Recently I wrote about a little UX exercise I did at work. It was about prototyping for designers. I’ve been building a prototype of a donation box, to help a colleague to collect some compensation for his expenses—Designers also should build physical prototypes
Meanwhile, that fellow colleague has set up an a/b-test, to find out how to increase the amount per donation. It’s very interesting to see, which issues, or hypothetical improvements were already addressed, while not being aware of my last article.

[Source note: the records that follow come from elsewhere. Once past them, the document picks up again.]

Computed values

AlAu (P2$_1$/m, No. 11), 0.2 at% Al above stoichiometry, axes chosen so that β = 92°; RPBE + transition-state theory with r2SCAN vibrations (remark: the same calculation in r2SCAN missed its lab check on diffusion in compounds; a lower path may exist); Arrhenius activation energy at 300 °C of the net-transport (not tracer) diffusivity of whole formula units (along b): 1.13 eV; log10 of the net-transport (not tracer) diffusivity of whole formula units in cm²/s at 100 °C (along b): -18.0; log10 of the net-transport (not tracer) diffusivity of whole formula units in cm²/s at 300 °C (along b): -13.4; log10 of the net-transport (not tracer) diffusivity of whole formula units in cm²/s at 400 °C (along b): -11.7
AlZr (Cmcm, No. 63), Al excess of 0.2 at.%; RPBE + transition-state theory with r2SCAN vibrations (remark: the same calculation in r2SCAN missed its lab check on diffusion in compounds; a lower path may exist); Arrhenius activation energy at 300 °C of the net-transport (not tracer) diffusivity of whole formula units (along a): 3.52 eV; log10 of the net-transport (not tracer) diffusivity of whole formula units in cm²/s at 100 °C (along a): -49.8; log10 of the net-transport (not tracer) diffusivity of whole formula units in cm²/s at 300 °C (along a): -33.3; log10 of the net-transport (not tracer) diffusivity of whole formula units in cm²/s at 400 °C (along a): -28.7
Al$_3$Ta (I4/mmm, No. 139), TiAl3-type (D0_22), 0.2 at.% Al-rich; PBEsol + transition-state theory with r2SCAN vibrations (remark: the same calculation in r2SCAN missed its lab check on diffusion in compounds; a lower path may exist); Arrhenius activation energy at 300 °C of the net-transport (not tracer) diffusivity of whole formula units (along c): 5.35 eV; log10 of the net-transport (not tracer) diffusivity of whole formula units in cm²/s at 100 °C (along c): -71.8; log10 of the net-transport (not tracer) diffusivity of whole formula units in cm²/s at 300 °C (along c): -46.5; log10 of the net-transport (not tracer) diffusivity of whole formula units in cm²/s at 400 °C (along c): -39.5
Al$_3$Pt$_2$ (P$\bar{3}$m1, No. 164), stoichiometric composition; RPBE + transition-state theory with r2SCAN vibrations (remark: the same calculation in r2SCAN missed its lab check on diffusion in compounds; a lower path may exist); Arrhenius activation energy at 300 °C of the net-transport (not tracer) diffusivity of whole formula units (in the basal plane): 3.34 eV; log10 of the net-transport (not tracer) diffusivity of whole formula units in cm²/s at 100 °C (in the basal plane): -45.2; log10 of the net-transport (not tracer) diffusivity of whole formula units in cm²/s at 300 °C (in the basal plane): -29.5; log10 of the net-transport (not tracer) diffusivity of whole formula units in cm²/s at 400 °C (in the basal plane): -25.1
Al$_2$Cu (I4/mcm, No. 140), Al excess of 0.2 at.%; r2SCAN + transition-state theory with r2SCAN vibrations (remark: this method missed its lab check on diffusion in compounds; a lower path may exist); Arrhenius activation energy at 300 °C of the net-transport (not tracer) diffusivity of whole formula units (along c): 1.27 eV; log10 of the net-transport (not tracer) diffusivity of whole formula units in cm²/s at 100 °C (along c): -21.7; log10 of the net-transport (not tracer) diffusivity of whole formula units in cm²/s at 300 °C (along c): -15.7; log10 of the net-transport (not tracer) diffusivity of whole formula units in cm²/s at 400 °C (along c): -14.1; prefactor of the net-transport (not tracer) diffusivity of whole formula units (along c): 3e-05 cm²/s; activation volume of the net-transport (not tracer) diffusivity of whole formula units (along c): 0.34 atomic volumes
Al$_2$Au (Fm$\bar{3}$m, No. 225), Au excess of 0.2 at.%; RPBE + transition-state theory with r2SCAN vibrations (remark: the same calculation in r2SCAN missed its lab check on diffusion in compounds; a lower path may exist); Arrhenius activation energy at 300 °C of the net-transport (not tracer) diffusivity of whole formula units: 1.65 eV; log10 of the net-transport (not tracer) diffusivity of whole formula units in cm²/s at 100 °C: -25.2; log10 of the net-transport (not tracer) diffusivity of whole formula units in cm²/s at 300 °C: -17.3; log10 of the net-transport (not tracer) diffusivity of whole formula units in cm²/s at 400 °C: -15.1
Al$_3$Y (P6$_3$/mmc, No. 194), Y excess of 0.2 at.%; PBEsol + transition-state theory with r2SCAN vibrations (remark: the same calculation in r2SCAN missed its lab check on diffusion in compounds; a lower path may exist); Arrhenius activation energy at 300 °C of the net-transport (not tracer) diffusivity of whole formula units (along c): 1.79 eV; log10 of the net-transport (not tracer) diffusivity of whole formula units in cm²/s at 100 °C (along c): -26.7; log10 of the net-transport (not tracer) diffusivity of whole formula units in cm²/s at 300 °C (along c): -18.2; log10 of the net-transport (not tracer) diffusivity of whole formula units in cm²/s at 400 °C (along c): -15.9
HfSi$_2$ (Cmcm, No. 63), stoichiometric composition; r2SCAN + transition-state theory with r2SCAN vibrations (remark: this method missed its lab check on diffusion in compounds; a lower path may exist); Arrhenius activation energy at 300 °C of the net-transport (not tracer) diffusivity of whole formula units (along c): 3.88 eV; log10 of the net-transport (not tracer) diffusivity of whole formula units in cm²/s at 100 °C (along c): -52.8; log10 of the net-transport (not tracer) diffusivity of whole formula units in cm²/s at 300 °C (along c): -34.5; log10 of the net-transport (not tracer) diffusivity of whole formula units in cm²/s at 400 °C (along c): -29.5; prefactor of the net-transport (not tracer) diffusivity of whole formula units (along c): 0.4 cm²/s; activation volume of the net-transport (not tracer) diffusivity of whole formula units (along c): 1.45 atomic volumes
Si$_2$Zr (Cmcm, No. 63), Si excess of 0.2 at.%; r2SCAN + transition-state theory with r2SCAN vibrations (remark: this method missed its lab check on diffusion in compounds; a lower path may exist); Arrhenius activation energy at 300 °C of the net-transport (not tracer) diffusivity of whole formula units (along c): 4.15 eV; log10 of the net-transport (not tracer) diffusivity of whole formula units in cm²/s at 100 °C (along c): -56.1; log10 of the net-transport (not tracer) diffusivity of whole formula units in cm²/s at 300 °C (along c): -36.6; log10 of the net-transport (not tracer) diffusivity of whole formula units in cm²/s at 400 °C (along c): -31.2; prefactor of the net-transport (not tracer) diffusivity of whole formula units (along c): 0.8 cm²/s; activation volume of the net-transport (not tracer) diffusivity of whole formula units (along c): 1.14 atomic volumes
Al$_8$Mo$_3$ (C2/m, No. 12), exact stoichiometry, axes chosen so that β = 101°; r2SCAN + transition-state theory with r2SCAN vibrations (remark: this method missed its lab check on diffusion in compounds; a lower path may exist); Arrhenius activation energy at 300 °C of the net-transport (not tracer) diffusivity of whole formula units (along a): 5.28 eV; log10 of the net-transport (not tracer) diffusivity of whole formula units in cm²/s at 100 °C (along a): -69.8; log10 of the net-transport (not tracer) diffusivity of whole formula units in cm²/s at 300 °C (along a): -45.0; log10 of the net-transport (not tracer) diffusivity of whole formula units in cm²/s at 400 °C (along a): -38.1; prefactor of the net-transport (not tracer) diffusivity of whole formula units (along a): 30 cm²/s; activation volume of the net-transport (not tracer) diffusivity of whole formula units (along a): 1.48 atomic volumes
HfSi (Pnma, No. 62), Hf excess of 0.2 at.%; r2SCAN + transition-state theory with r2SCAN vibrations (remark: this method missed its lab check on diffusion in compounds; a lower path may exist); Arrhenius activation energy at 300 °C of the net-transport (not tracer) diffusivity of whole formula units (along a): 3.78 eV; log10 of the net-transport (not tracer) diffusivity of whole formula units in cm²/s at 100 °C (along a): -53.5; log10 of the net-transport (not tracer) diffusivity of whole formula units in cm²/s at 300 °C (along a): -35.6; log10 of the net-transport (not tracer) diffusivity of whole formula units in cm²/s at 400 °C (along a): -30.7; prefactor of the net-transport (not tracer) diffusivity of whole formula units (along a): 0.004 cm²/s; activation volume of the net-transport (not tracer) diffusivity of whole formula units (along a): 0.98 atomic volumes
Al$_3$Pd$_2$ (P$\bar{3}$m1, No. 164), Pd excess of 0.2 at.%; RPBE + transition-state theory with r2SCAN vibrations (remark: the same calculation in r2SCAN missed its lab check on diffusion in compounds; a lower path may exist); Arrhenius activation energy at 300 °C of the net-transport (not tracer) diffusivity of whole formula units (along c): 3.52 eV; log10 of the net-transport (not tracer) diffusivity of whole formula units in cm²/s at 100 °C (along c): -43.9; log10 of the net-transport (not tracer) diffusivity of whole formula units in cm²/s at 300 °C (along c): -27.4; log10 of the net-transport (not tracer) diffusivity of whole formula units in cm²/s at 400 °C (along c): -22.8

First-principles data

Formula  Space group  Case  Functional  Remark  Softest optical mode frequency at q = 0 (negative if unstable) [1/cm]
TiWMo2Si4  Pmm2, #25  -  MACE-MPA-0 (machine-learned potential)  doubtful: it relaxed to a cell whose proportions differ from the given one's by over 8%  65.57
Zn2La2AsSbO2  P4mm, #99  +2.4% biaxial strain in the (001) plane, other dimensions held  GAM  -  27.53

Simulation summary

Mg3Zn4S2Se5 (R3m) / PBE+D3 / calculated band gap: 1.39 eV
ordered In0.5Ga0.5S (R3m) / GW (G0W0@PBE) / calculated band gap: 1.87 eV
antiperovskite Mn3PdN (Pm-3m) / PBE (remark: not the ground state) / calculated band gap: 0.00 eV
orthorhombic FeSe (Cmme), +0.75% biaxial strain parallel to (001) / r2SCAN+rVV10 / calculated band gap: 0.19 eV
WTa3O8 (Cmmm), +3% biaxial strain parallel to (001) / revPBE / calculated band gap: 0.00 eV
ordered InSe0.75S0.25 (P3m1), (0001) biaxial strain, ε∥ = +2%, ε⊥ = 0 / PBE+D3(BJ) / calculated band gap: 0.19 eV
scrutinyite-type SnO2, -1% biaxial strain parallel to (010) / LDA / calculated band gap: 1.12 eV [experiment: SnO2 (Pbcn): band gap 3.74 eV (film, optical transmission)]
Li2BiSbS4 (Pmma), under 0.5 GPa / r2SCAN+rVV10 / calculated band gap: 0.00 eV
Sc2LuAlO6 (R3), in the Sc2BiAlO6 lattice / HSE06 / calculated band gap: 6.15 eV
Cu4In3ScO8 (C2/m), on the lattice of Cu4In3AlO8 / PBEsol / calculated band gap: 0.85 eV
MnMoC2 (P63/mmc), at 3 GPa / PBEsol / calculated band gap: 0.00 eV
Li2CaGeO4 (I-42m), -1.5% biaxial strain parallel to (001) / PW91 / calculated band gap: 4.23 eV
dolomite-type SrB2SnO6 / HSEsol / calculated band gap: 5.26 eV
BaSe (Fm-3m), in the BaS lattice / HSE06@PBE / calculated band gap: 2.58 eV [experiment: unstrained BaSe (NaCl type, Fm-3m): band gap 3.42 eV (single crystal, 2 K, indirect, X conduction band to Γ valence band)]
WMo3SeTe7, two-dimensional structure, +1% equibiaxial in-plane strain / PBE / calculated band gap: 0.00 eV
CaMgC2O6 (R-3), in the CaCdC2O6 lattice / PBE0@PBE / calculated band gap: 7.89 eV
SnMgO2, two-dimensional structure / LDA (remark: doubtful: it relaxed to a cell whose proportions differ from the given one's by over 8%) / calculated band gap: 2.03 eV
GeSi3O8 (Cmmm) / GW (G0W0@PBEsol) / calculated band gap: 6.22 eV
SrSn3O4 (Cm) / HSE06@PBE / calculated band gap: 1.41 eV
GeSi2O6 (C222), (100) biaxial strain, ε∥ = +3.6%, ε⊥ = 0 / LDA / calculated band gap: 3.98 eV
TiSn3O8 (I-42m) / B3LYP / calculated band gap: 3.41 eV
ordered Sn0.75Ge0.25O2 (I-42m) / WC / calculated band gap: 0.84 eV
TaWSe4, two-dimensional structure, in the TaWS4 lattice / LDA / calculated band gap: 0.00 eV
Sb8Te9 (R-3m) / r2SCAN+rVV10 / calculated band gap: 0.00 eV
NbP (I41md), (001) biaxial strain, ε∥ = +1%, ε⊥ = 0 / PBE / calculated band gap: 0.00 eV [experiment: unstrained NbP (I41md): band gap 0 eV (a metal, no gap)]
ScPO4 (I-4), +1.6% biaxial strain parallel to (001) / PBEsol / calculated band gap: 4.99 eV [experiment: unstrained ScPO4 (I41/amd): optical gap 7.5 eV (powder, exciton peak in VUV luminescence excitation spectrum)]
sinoite (Si2N2O) / r2SCAN / calculated band gap: 5.41 eV
MgZn2O3 (Cm), +2.4% uniaxial deformation along [100], cell otherwise fixed / PBE / calculated band gap: 1.43 eV [experiment: MgZn2O3 (alloy, P63mc): band gap 3.99 eV (film, optical transmission)]
ordered ZnSe0.5Te0.5 (R3m) / HSE06@PBE / calculated band gap: 1.36 eV [experiment: ZnSe0.5Te0.5 (alloy, F-43m): band gap 2.3 eV]
Ti2SnO6 (C2) / GW (G0W0@PBE) / calculated band gap: 5.65 eV
CuP2 (P21/c) / HSE06 / calculated band gap: 1.52 eV [experiment: band gap 1.51 eV (optical absorption edge at room temperature)]
red HgI2 / PBEsol0 / calculated band gap: 2.57 eV [experiment: band gap 2.13 eV (300 K)]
Simulation summary

Compound	Space group	System	Functional	Remark	Result
m-ZrO2 (space group P21/c) with substitutional La at 12.5% and Ti at 6.25% of cation sites plus charge-compensating vacancies at 3.12% of O sites	-	stress-free, one quasi-random Zr26La4Ti2O62 cell	LDA	-	εr^S (static, mean) 22.7; lowest principal static dielectric constant at constant strain 18.3; intermediate principal static dielectric constant (strain-clamped) 23.5; maximum principal value of the clamped static dielectric tensor (constant strain) 26.2
methylated amorphous SiO2 as a model for SiOCH, with 2.8 Si–CH3 nm⁻² and 1.4 OH nm⁻²	-	reaction O-H* + SiH2(NEt2)2 → O-SiH(NEt2)2* + H2 (SiH2(NEt2)2 = bis(diethylamino)silane), 1.45 nm² cell, gas at 10 Pa	transition-state theory on rev-vdW-DF2//r2SCAN+rVV10	this method missed its lab check on sticking probabilities; one patch of a glass that a learned potential made; the slab may have a lower form; with estimated vibrations	log10[k(250 °C)/s⁻¹] for the adsorbed precursor state reacting -2.4
LaPd2Al2	P4/nmm	r2SCAN structure	r2SCAN	-	a-axis ρ₀λ figure of merit in the constant-mean-free-path approximation 9.69 ×10⁻¹⁶ Ω m²; ρ₀λ product along c (constant mean free path approximation) 34.6 ×10⁻¹⁶ Ω m²; ρλ product (constant mean free path, from the direction-averaged conductivity) 12.7 ×10⁻¹⁶ Ω m²
V_O filled by one H in amorphous Ga-Zn-O, Ga:Zn = 1:1	-	mean over sites, Fermi level at the conduction band minimum, against ½O2 and ½H2	HSE06	a learned potential made the glass; not checked against measurements; some of its traps are shallow in r2SCAN, and may ionise in a larger cell	E_f (q = -1) 4.23 eV
gaseous MnI	-	name: manganese monoiodide	binary-encounter-Bethe (BEB) theory on Hartree-Fock orbitals with an ωB97M-V threshold	not checked against measurements; Hartree-Fock's electronic state may differ from DFT's	total ionisation cross section σ_ion for 8 eV electrons 0.0870 Å²; total ionisation cross section σ_ion for 10 eV electrons 0.678 Å²; total ionisation cross section σ_ion for 12 eV electrons 2.08 Å²; total ionisation cross section σ_ion for 15 eV electrons 4.07 Å²; total ionisation cross section σ_ion for 20 eV electrons 6.32 Å²; total ionisation cross section σ_ion for 30 eV electrons 8.63 Å²
the aqueous cleavage of the Si-O bond of Si(OH)-O at a corner of the cage Si4O6, whose other corners bear H (a cluster model of SiO2) by OH⁻	-	3 further explicit waters, etchant at 1 mol/L, associative path	ωB97M-V/C-PCM//B3LYP-D4	this method missed its lab check	relative Gibbs energy of the pre-reactive complex (25 °C, separated reactants as zero) -37.7 kJ mol⁻¹; ΔG‡(TS1) relative to separated reactants (Si–O formation + 2 H transfers, 25 °C) 24.7 kJ mol⁻¹; ΔGIM relative to the sum of the isolated reactants (adduct intermediate, T = 25 °C) -28.2 kJ mol⁻¹; Gibbs energy of the Si–O cleavage transition state (TS2) at 25 °C measured from the reactants at infinite separation -21.1 kJ mol⁻¹; Gibbs energy ΔG of the post-reactive complex relative to the reactants at infinite separation (25 °C) -98.4 kJ mol⁻¹
beta-Ga2O3 (-112) twin GB	-	-	HSE06	from thin grains and few k-points, so it can be tenths of an eV off; the two grains' band edges are offset, which narrows the gap	calculated band gap 3.86 eV; E_HOMO − E_VBM,bulk -0.01 eV; lowest unoccupied level minus the bulk CBM 0.09 eV
Si(110), with one H on each top Si atom	-	etch step (*Si)(*SiH)2SiH + H2O(g) → (*Si)(*SiH)2Si(OH) + H2(g) (H2O replacing H), 1.25 nm² cell	HSE06-D3(BJ)//r2SCAN+rVV10	r2SCAN+rVV10 missed its lab check on barriers	energy barrier from the adsorbed reactants to the transition state 1.60 eV; transition-state energy minus the sum of the isolated reactant energies 1.47 eV; activation energy of the reverse reaction starting from the adsorbed products 2.01 eV; ΔE_overall (maximum of later-state minus earlier-state energy, incl. desorption) 1.60 eV
gas-phase silylation reaction Hf(CH3O)4 + Si2H6 → Hf(CH3O)3(SiH3) + SiH3OCH3	-	-	transition-state theory with Eckart tunneling on ωB97M-V//ωB97X-D3(BJ)	not checked against measurements	decadic logarithm of the fraction of reactive collisions in the infinite-pressure limit at 100 °C -17.1; decadic logarithm of the fraction of reactive collisions in the infinite-pressure limit at 200 °C -14.6; decadic logarithm of the fraction of reactive collisions in the infinite-pressure limit at 300 °C -12.9; decadic logarithm of the fraction of reactive collisions in the infinite-pressure limit at 400 °C -11.7
step Si2H6* + Br* → SiH3SiH2* + HBr* on the Si-terminated (111) facet of the C54 phase of TiSi2	-	-	harmonic transition-state theory on rev-vdW-DF2	this method missed its lab check on barriers	log10 k_fwd (s⁻¹ per site, unit coverages) at 200 °C 2.1; log10 k_fwd (s⁻¹ per site, unit coverages) at 300 °C 4.0; log10 k_fwd (s⁻¹ per site, unit coverages) at 400 °C 5.3; lg(k_rev/s⁻¹) at 300 °C, site-normalised, unit coverages 10.8
adsorbate-free CoSi2(111) cut to expose an intact Si-Co-Si sandwich layer	-	surface Si atom (bonded to 3 Co and 2 Si, and to N of the adsorbate; level with the adsorbate-free surface's top heavy atom) beside reacted trisilylamine (split into H7NSi3 (on Co and Si), H (on Co) and H (on Co and Si)), coverage 0.91 per nm²	r2SCAN ΔSCF on r2SCAN+rVV10 geometries	its lab check passed, but had no case like this; other products may be lower	binding energy of the Si 2p3/2 photoemission line (zero at the Fermi level, calibrated using one measured line) 99.84 eV; Si 2p3/2 BE shift from the substrate signal 0.45 eV; initial-state component of the Si 2p3/2 binding energy shift with respect to the substrate line 0.33 eV; relaxation contribution to the Si 2p3/2 chemical shift with respect to the substrate peak 0.12 eV
GaN (wurtzite), La content 8.33% of cation sites	-	(0001) film at -1% biaxial strain, one quasi-random Ga44La4N48 cell, single domain	r2SCAN+rVV10	not checked against measurements	stiffness matrix element C11 317 GPa; stiffness matrix element C12 145 GPa; stiffness matrix element C13 110 GPa; stiffness matrix element C33 351 GPa; stiffness matrix element C44 77 GPa
amorphous AlF3	-	reaction Al(CH3)2* + F* + CH4(g) → Al(CH3)3* + HF(g) at a top Al atom (originally bonded to 5 F), 1.39 nm² cell	ωB97M-V//r2SCAN+rVV10	not checked against measurements; a state may be metastable; one site of one small amorphous model	ΔE_rxn for the ligand-uptake step 2.94 eV
BuNH2 adsorbed on Si0.5Ge0.5(100)-(2×1), with one H on each dimer atom	-	coverage 0.82 per nm², intact	HSE06-D3//r2SCAN+rVV10	not checked against measurements; one random arrangement of the alloy	adsorption energy E_ads (negative = exothermic) -0.45 eV
Ru at the Rh/SiO2 coincidence phase boundary, (111) plane of Rh against the O-terminated (0001) plane of α-quartz SiO2	-	one solute atom per 0.81 nm², matched at 13:4 surface cells, rotated by 13.9°, SiO2 strained by -1.5% and -1.5%	r2SCAN	not checked against measurements; an idealized interface, with no sites tried inside the SiO2; the host has moments that may be an artifact; the fracture surfaces are metastable; the bare oxygen-rich face may have a lower form	surface segregation energy, substitutional solute in bulk Rh to the Rh fracture surface, negative if bound 0.02 eV
hydrogenated amorphous silicon carbonitride (SiCN:H) with 39% H (modelled as Si36N22C28H54)	-	reaction Si-C + H2S → Si-SH + H-C of one molecule with one Si-C bond, at one 1.89 Å bond picked for a low transition state and for a low product, with the attacked Si bonded to 1 H, 1 N and 2 C, and the leaving C to 1 H and 3 Si at angles of 90°, 110° and 146° to the bond	PBE0-D3(BJ) on r2SCAN+rVV10 geometries	the glass is a bond-switching model	calculated Γ-point band gap of the cell before the molecule is introduced 5.49 eV; calculated band gap Eg of the simulation cell (Γ point, pre-reactive complex) 5.52 eV; calculated zone-center band gap of the transition-state supercell 4.07 eV; calculated HOMO–LUMO gap of the product cell at Γ 5.45 eV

Crystal  Symmetry  Functional  Result
tetragonal CaW<sub>7</sub>Ir<sub>2</sub>  P4/mmm, tetragonal  PBE  magnetic moment per atom 0.00 μ_B/atom
Sr2LaTi2O7  I4mm  r²SCAN  cell volume per atom 13.0 Å3/atom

Simulation summary

Task: estimate the HSE06 result for LaAu2InO4 in P-3m1.
Answer: formation energy per atom -1.52 eV/atom

Task: estimate the r2SCAN+D3(BJ) result for In2Bi2Se5 in P-3m1.
Answer: V/N 27.1 Å³/atom

Q: What does LDA give for zircon scandium vanadate?
A: The formation energy per atom is -3.24 eV/atom.

Task: estimate the r2SCAN result for InGa3Al3Sb7 in R3m.
Answer: volumetric mass density 4.970 g/cm^3, ⟨d_NN⟩ 2.674 Å, a-axis lattice constant 4.394 Å, unit-cell parameter c 75.36 Å and average distance from the Sb site to its 4 nearest neighbors 2.692 Å

Q: What does r2SCAN+SOC give for Sr2Lu2Cu2Se3S3 in Cm?
A: The direction-averaged hole mass m_h (harmonic mean) is 0.569 m0 and the SrLuCuSe3–SrLuCuS3 mixing energy (Cmcm endmembers as reference) is 3.656 meV per atom.

Task: estimate the LDA result for BeZnTeS in Pm (remark: doubtful: it includes the strain energy of another functional's geometry).
Answer: formation energy per atom -0.60 eV/atom

Q: What does r2SCAN give for BeCd3SeTe3 in P3m1?
A: The volumetric mass density is 5.512 g/cm^3, the ⟨d_NN⟩ is 2.629 Å, the a-axis lattice constant is 4.384 Å, the unit-cell parameter c is 14.62 Å and the average distance from the Be site to its 4 nearest neighbors is 2.583 Å.

Task: estimate the rVV10 result for LiScBr4 in P2/m.
Answer: bulk modulus B_0 19 GPa

Q: What does HSE06 give for ZrIr2As2 in I4/mmm?
A: The V/N is 17.0 Å³/atom.

Q: What does PBEsol give for HfPt in P4/nmm?
A: The lowest zone-center optical phonon frequency (negative if imaginary) is 68.99 cm⁻¹.

Q: What does vdW-DF-cx give for 2H-tungsten ditelluride?
A: The lowest zone-center optical phonon frequency (negative if imaginary) is 27.02 cm⁻¹.

Q: What does PBEsol give for Cu2HgSnSTe2Se in Cm (remark: without LO-TO splitting)?
A: The highest-frequency Γ mode without LO–TO splitting is 284 cm⁻¹.

Task: estimate the rev-vdW-DF2 result for Ag2SnCdCl6 in R3.
Answer: calculated bandgap 2.51 eV

Task: estimate the r2SCAN result for La2InCuSi2 in P-6m2 (on the lattice of La2AgCuSi2).
Answer: ⟨d_NN⟩ 2.730 Å and average distance from the In site to its 3 nearest neighbors 2.516 Å

Task: estimate the r2SCAN+D3(BJ)-ATM result for SrLu2S2H4 in I4/mmm (remark: without LO-TO splitting).
Answer: highest-frequency Γ mode without LO–TO splitting 1148 cm⁻¹

Task: estimate the r2SCAN+D3(BJ)-ATM result for GaVO4 in Fd-3m.
Answer: calculated smallest direct gap 3.638 eV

- Security — there’s no lock on the prototype
- Insertion slot — big coins, like our 2€, don’t fit
- Visual Design — as it is a quick and dirty prototype, the design is quite basic, even ugly
Compare the prototype (original) versus the first mature model (variant).
This first model of a mature donation box comes with several improvements:
- A lock to prevent people from stealing money — although, as I already mentioned, we’re all good people 😉
- Wider insertion slot allows throwing in the 2€ coin
- Premium designed, wooden chest
The preliminary result is quite clear. So far — after circa three weeks — the variant outscores the original by 54:15 Euros.
Still, that’s by far not enough to fully compensate my colleague’s expenses. But, as I also mentioned in the original article.
[…] without forcing anyone to cover the exact amount of their consumption. And, without hurting the colleague’s need to do good to the community.
And finally, the range of sweets has also been expanded. So now I’ll go over to get another candy bar.